Copy the listing that follows, line for line, without a single difference.

DATA IN THIS EXERCISE:
####
Simulation summary

Within DFT-PBE, wurtzite AlN (space group P63mc) is found to have a volume of 10.6 Å^3/atom. Experiment gives it a volume of 10.43 Å³/atom (diffraction).
L12 LuAl$_{3}$ was studied in DFT-PBEsol, where its electrical resistivity at 300 K equals 7.4 micro-ohm cm.
rhombohedral KNbO3 (space group R3m) (at 4 GPa) was studied in DFT-PBEsol, where its CBM effective mass equals 0.55 m_0.
Within DFT (r2SCAN), calcite CaCO3 (space group R-3c) (+3% uniaxial strain along [0001], other dimensions held) is found to have a reciprocal of the direction-averaged inverse hole effective mass of 2.694 m_0.
NiRhAl2 (space group P4/mmm) was studied in DFT-PBE, where its ΔE$_{f}$ equals -0.81 eV per atom.
Ti2TaWN2 (space group P4mm) was studied in DFT-PBEsol, where its ΔE$_{f}$ equals -0.65 eV per atom.
Within DFT (r2SCAN), HfTiN$_{2}$ (space group R$\bar{3}$m) (remark: doubtful) is found to have a cell length c of 15.11 Å and an average nearest-neighbor distance at the 6-coordinate Hf site of 2.213 Å.
Within DFT (r2SCAN), stishovite (silica) (space group P4$_{2}$/mnm) (at 2 gigapascals) is found to have a theoretical bandgap energy of 6.60 eV. In the lab, SiO2 (P42/mnm) at ambient pressure shows an optical gap of 8.75 eV (single crystal, 290 K, optical absorption threshold).
Within DFT-PBEsol, zinc-blende copper(I) bromide (at 1 gigapascals) is found to have a volume of 21.5 Å^3/atom. As measured, CuBr (F-43m) at ambient pressure has a volume of 23.03 Å³/atom (diffraction).
BaAlSiH (space group P3m1) was studied in GW (G0W0 from LDA), where its theoretical bandgap energy equals 1.05 eV.
Within PBE+D3, InGaN2 (space group R-3m) (-3% biaxial strain in the (0001) plane) is found to have a volume of 10.7 Å^3/atom.
TiP-type zirconium monoarsenide (+1% (0001) biaxial strain) was studied in PET-MAD-S 1.6 (machine-learned potential), where its ΔE vs. the undeformed cell equals 1.646 meV per atom and its average in-plane stress (σ$_{xx}$ + σ$_{yy}$)/2 (tensile > 0) equals 1.299 GPa.
indium antimonide (InSb) (at 2 gigapascals) was studied in DFT-PBE, where its volume equals 34.4 Å^3/atom. When InSb (F-43m) at ambient pressure is measured, the volume is 34.12 Å³/atom (diffraction).
Within DFT-PBE, SrCd$_{2}$Sb$_{2}$ (space group P$\bar{3}$m1) (remark: doubtful) is found to have a DOS near E$_{F}$ (about ±0.2 eV) of 0.028 states/eV per atom.
LaMg$_{3}$ (space group Fm$\bar{3}$m) was studied in DFT (LDA), where its volume equals 25.4 Å^3/atom. As measured, it has a volume of 26.29 Å³/atom (diffraction).
Within DFT-PBEsol, lithium borocarbide (LiBC) (space group P6$_{3}$/mmc) (uniaxial strain ε = -0.5% along [1$\bar{1}$00]) is found to have a mean transverse normal strain of 0.034 %.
####
REPLY TO THE EXERCISE:
Simulation summary

Within DFT-PBE, wurtzite AlN (space group P63mc) is found to have a volume of 10.6 Å^3/atom. Experiment gives it a volume of 10.43 Å³/atom (diffraction).
L12 LuAl$_{3}$ was studied in DFT-PBEsol, where its electrical resistivity at 300 K equals 7.4 micro-ohm cm.
rhombohedral KNbO3 (space group R3m) (at 4 GPa) was studied in DFT-PBEsol, where its CBM effective mass equals 0.55 m_0.
Within DFT (r2SCAN), calcite CaCO3 (space group R-3c) (+3% uniaxial strain along [0001], other dimensions held) is found to have a reciprocal of the direction-averaged inverse hole effective mass of 2.694 m_0.
NiRhAl2 (space group P4/mmm) was studied in DFT-PBE, where its ΔE$_{f}$ equals -0.81 eV per atom.
Ti2TaWN2 (space group P4mm) was studied in DFT-PBEsol, where its ΔE$_{f}$ equals -0.65 eV per atom.
Within DFT (r2SCAN), HfTiN$_{2}$ (space group R$\bar{3}$m) (remark: doubtful) is found to have a cell length c of 15.11 Å and an average nearest-neighbor distance at the 6-coordinate Hf site of 2.213 Å.
Within DFT (r2SCAN), stishovite (silica) (space group P4$_{2}$/mnm) (at 2 gigapascals) is found to have a theoretical bandgap energy of 6.60 eV. In the lab, SiO2 (P42/mnm) at ambient pressure shows an optical gap of 8.75 eV (single crystal, 290 K, optical absorption threshold).
Within DFT-PBEsol, zinc-blende copper(I) bromide (at 1 gigapascals) is found to have a volume of 21.5 Å^3/atom. As measured, CuBr (F-43m) at ambient pressure has a volume of 23.03 Å³/atom (diffraction).
BaAlSiH (space group P3m1) was studied in GW (G0W0 from LDA), where its theoretical bandgap energy equals 1.05 eV.
Within PBE+D3, InGaN2 (space group R-3m) (-3% biaxial strain in the (0001) plane) is found to have a volume of 10.7 Å^3/atom.
TiP-type zirconium monoarsenide (+1% (0001) biaxial strain) was studied in PET-MAD-S 1.6 (machine-learned potential), where its ΔE vs. the undeformed cell equals 1.646 meV per atom and its average in-plane stress (σ$_{xx}$ + σ$_{yy}$)/2 (tensile > 0) equals 1.299 GPa.
indium antimonide (InSb) (at 2 gigapascals) was studied in DFT-PBE, where its volume equals 34.4 Å^3/atom. When InSb (F-43m) at ambient pressure is measured, the volume is 34.12 Å³/atom (diffraction).
Within DFT-PBE, SrCd$_{2}$Sb$_{2}$ (space group P$\bar{3}$m1) (remark: doubtful) is found to have a DOS near E$_{F}$ (about ±0.2 eV) of 0.028 states/eV per atom.
LaMg$_{3}$ (space group Fm$\bar{3}$m) was studied in DFT (LDA), where its volume equals 25.4 Å^3/atom. As measured, it has a volume of 26.29 Å³/atom (diffraction).
Within DFT-PBEsol, lithium borocarbide (LiBC) (space group P6$_{3}$/mmc) (uniaxial strain ε = -0.5% along [1$\bar{1}$00]) is found to have a mean transverse normal strain of 0.034 %.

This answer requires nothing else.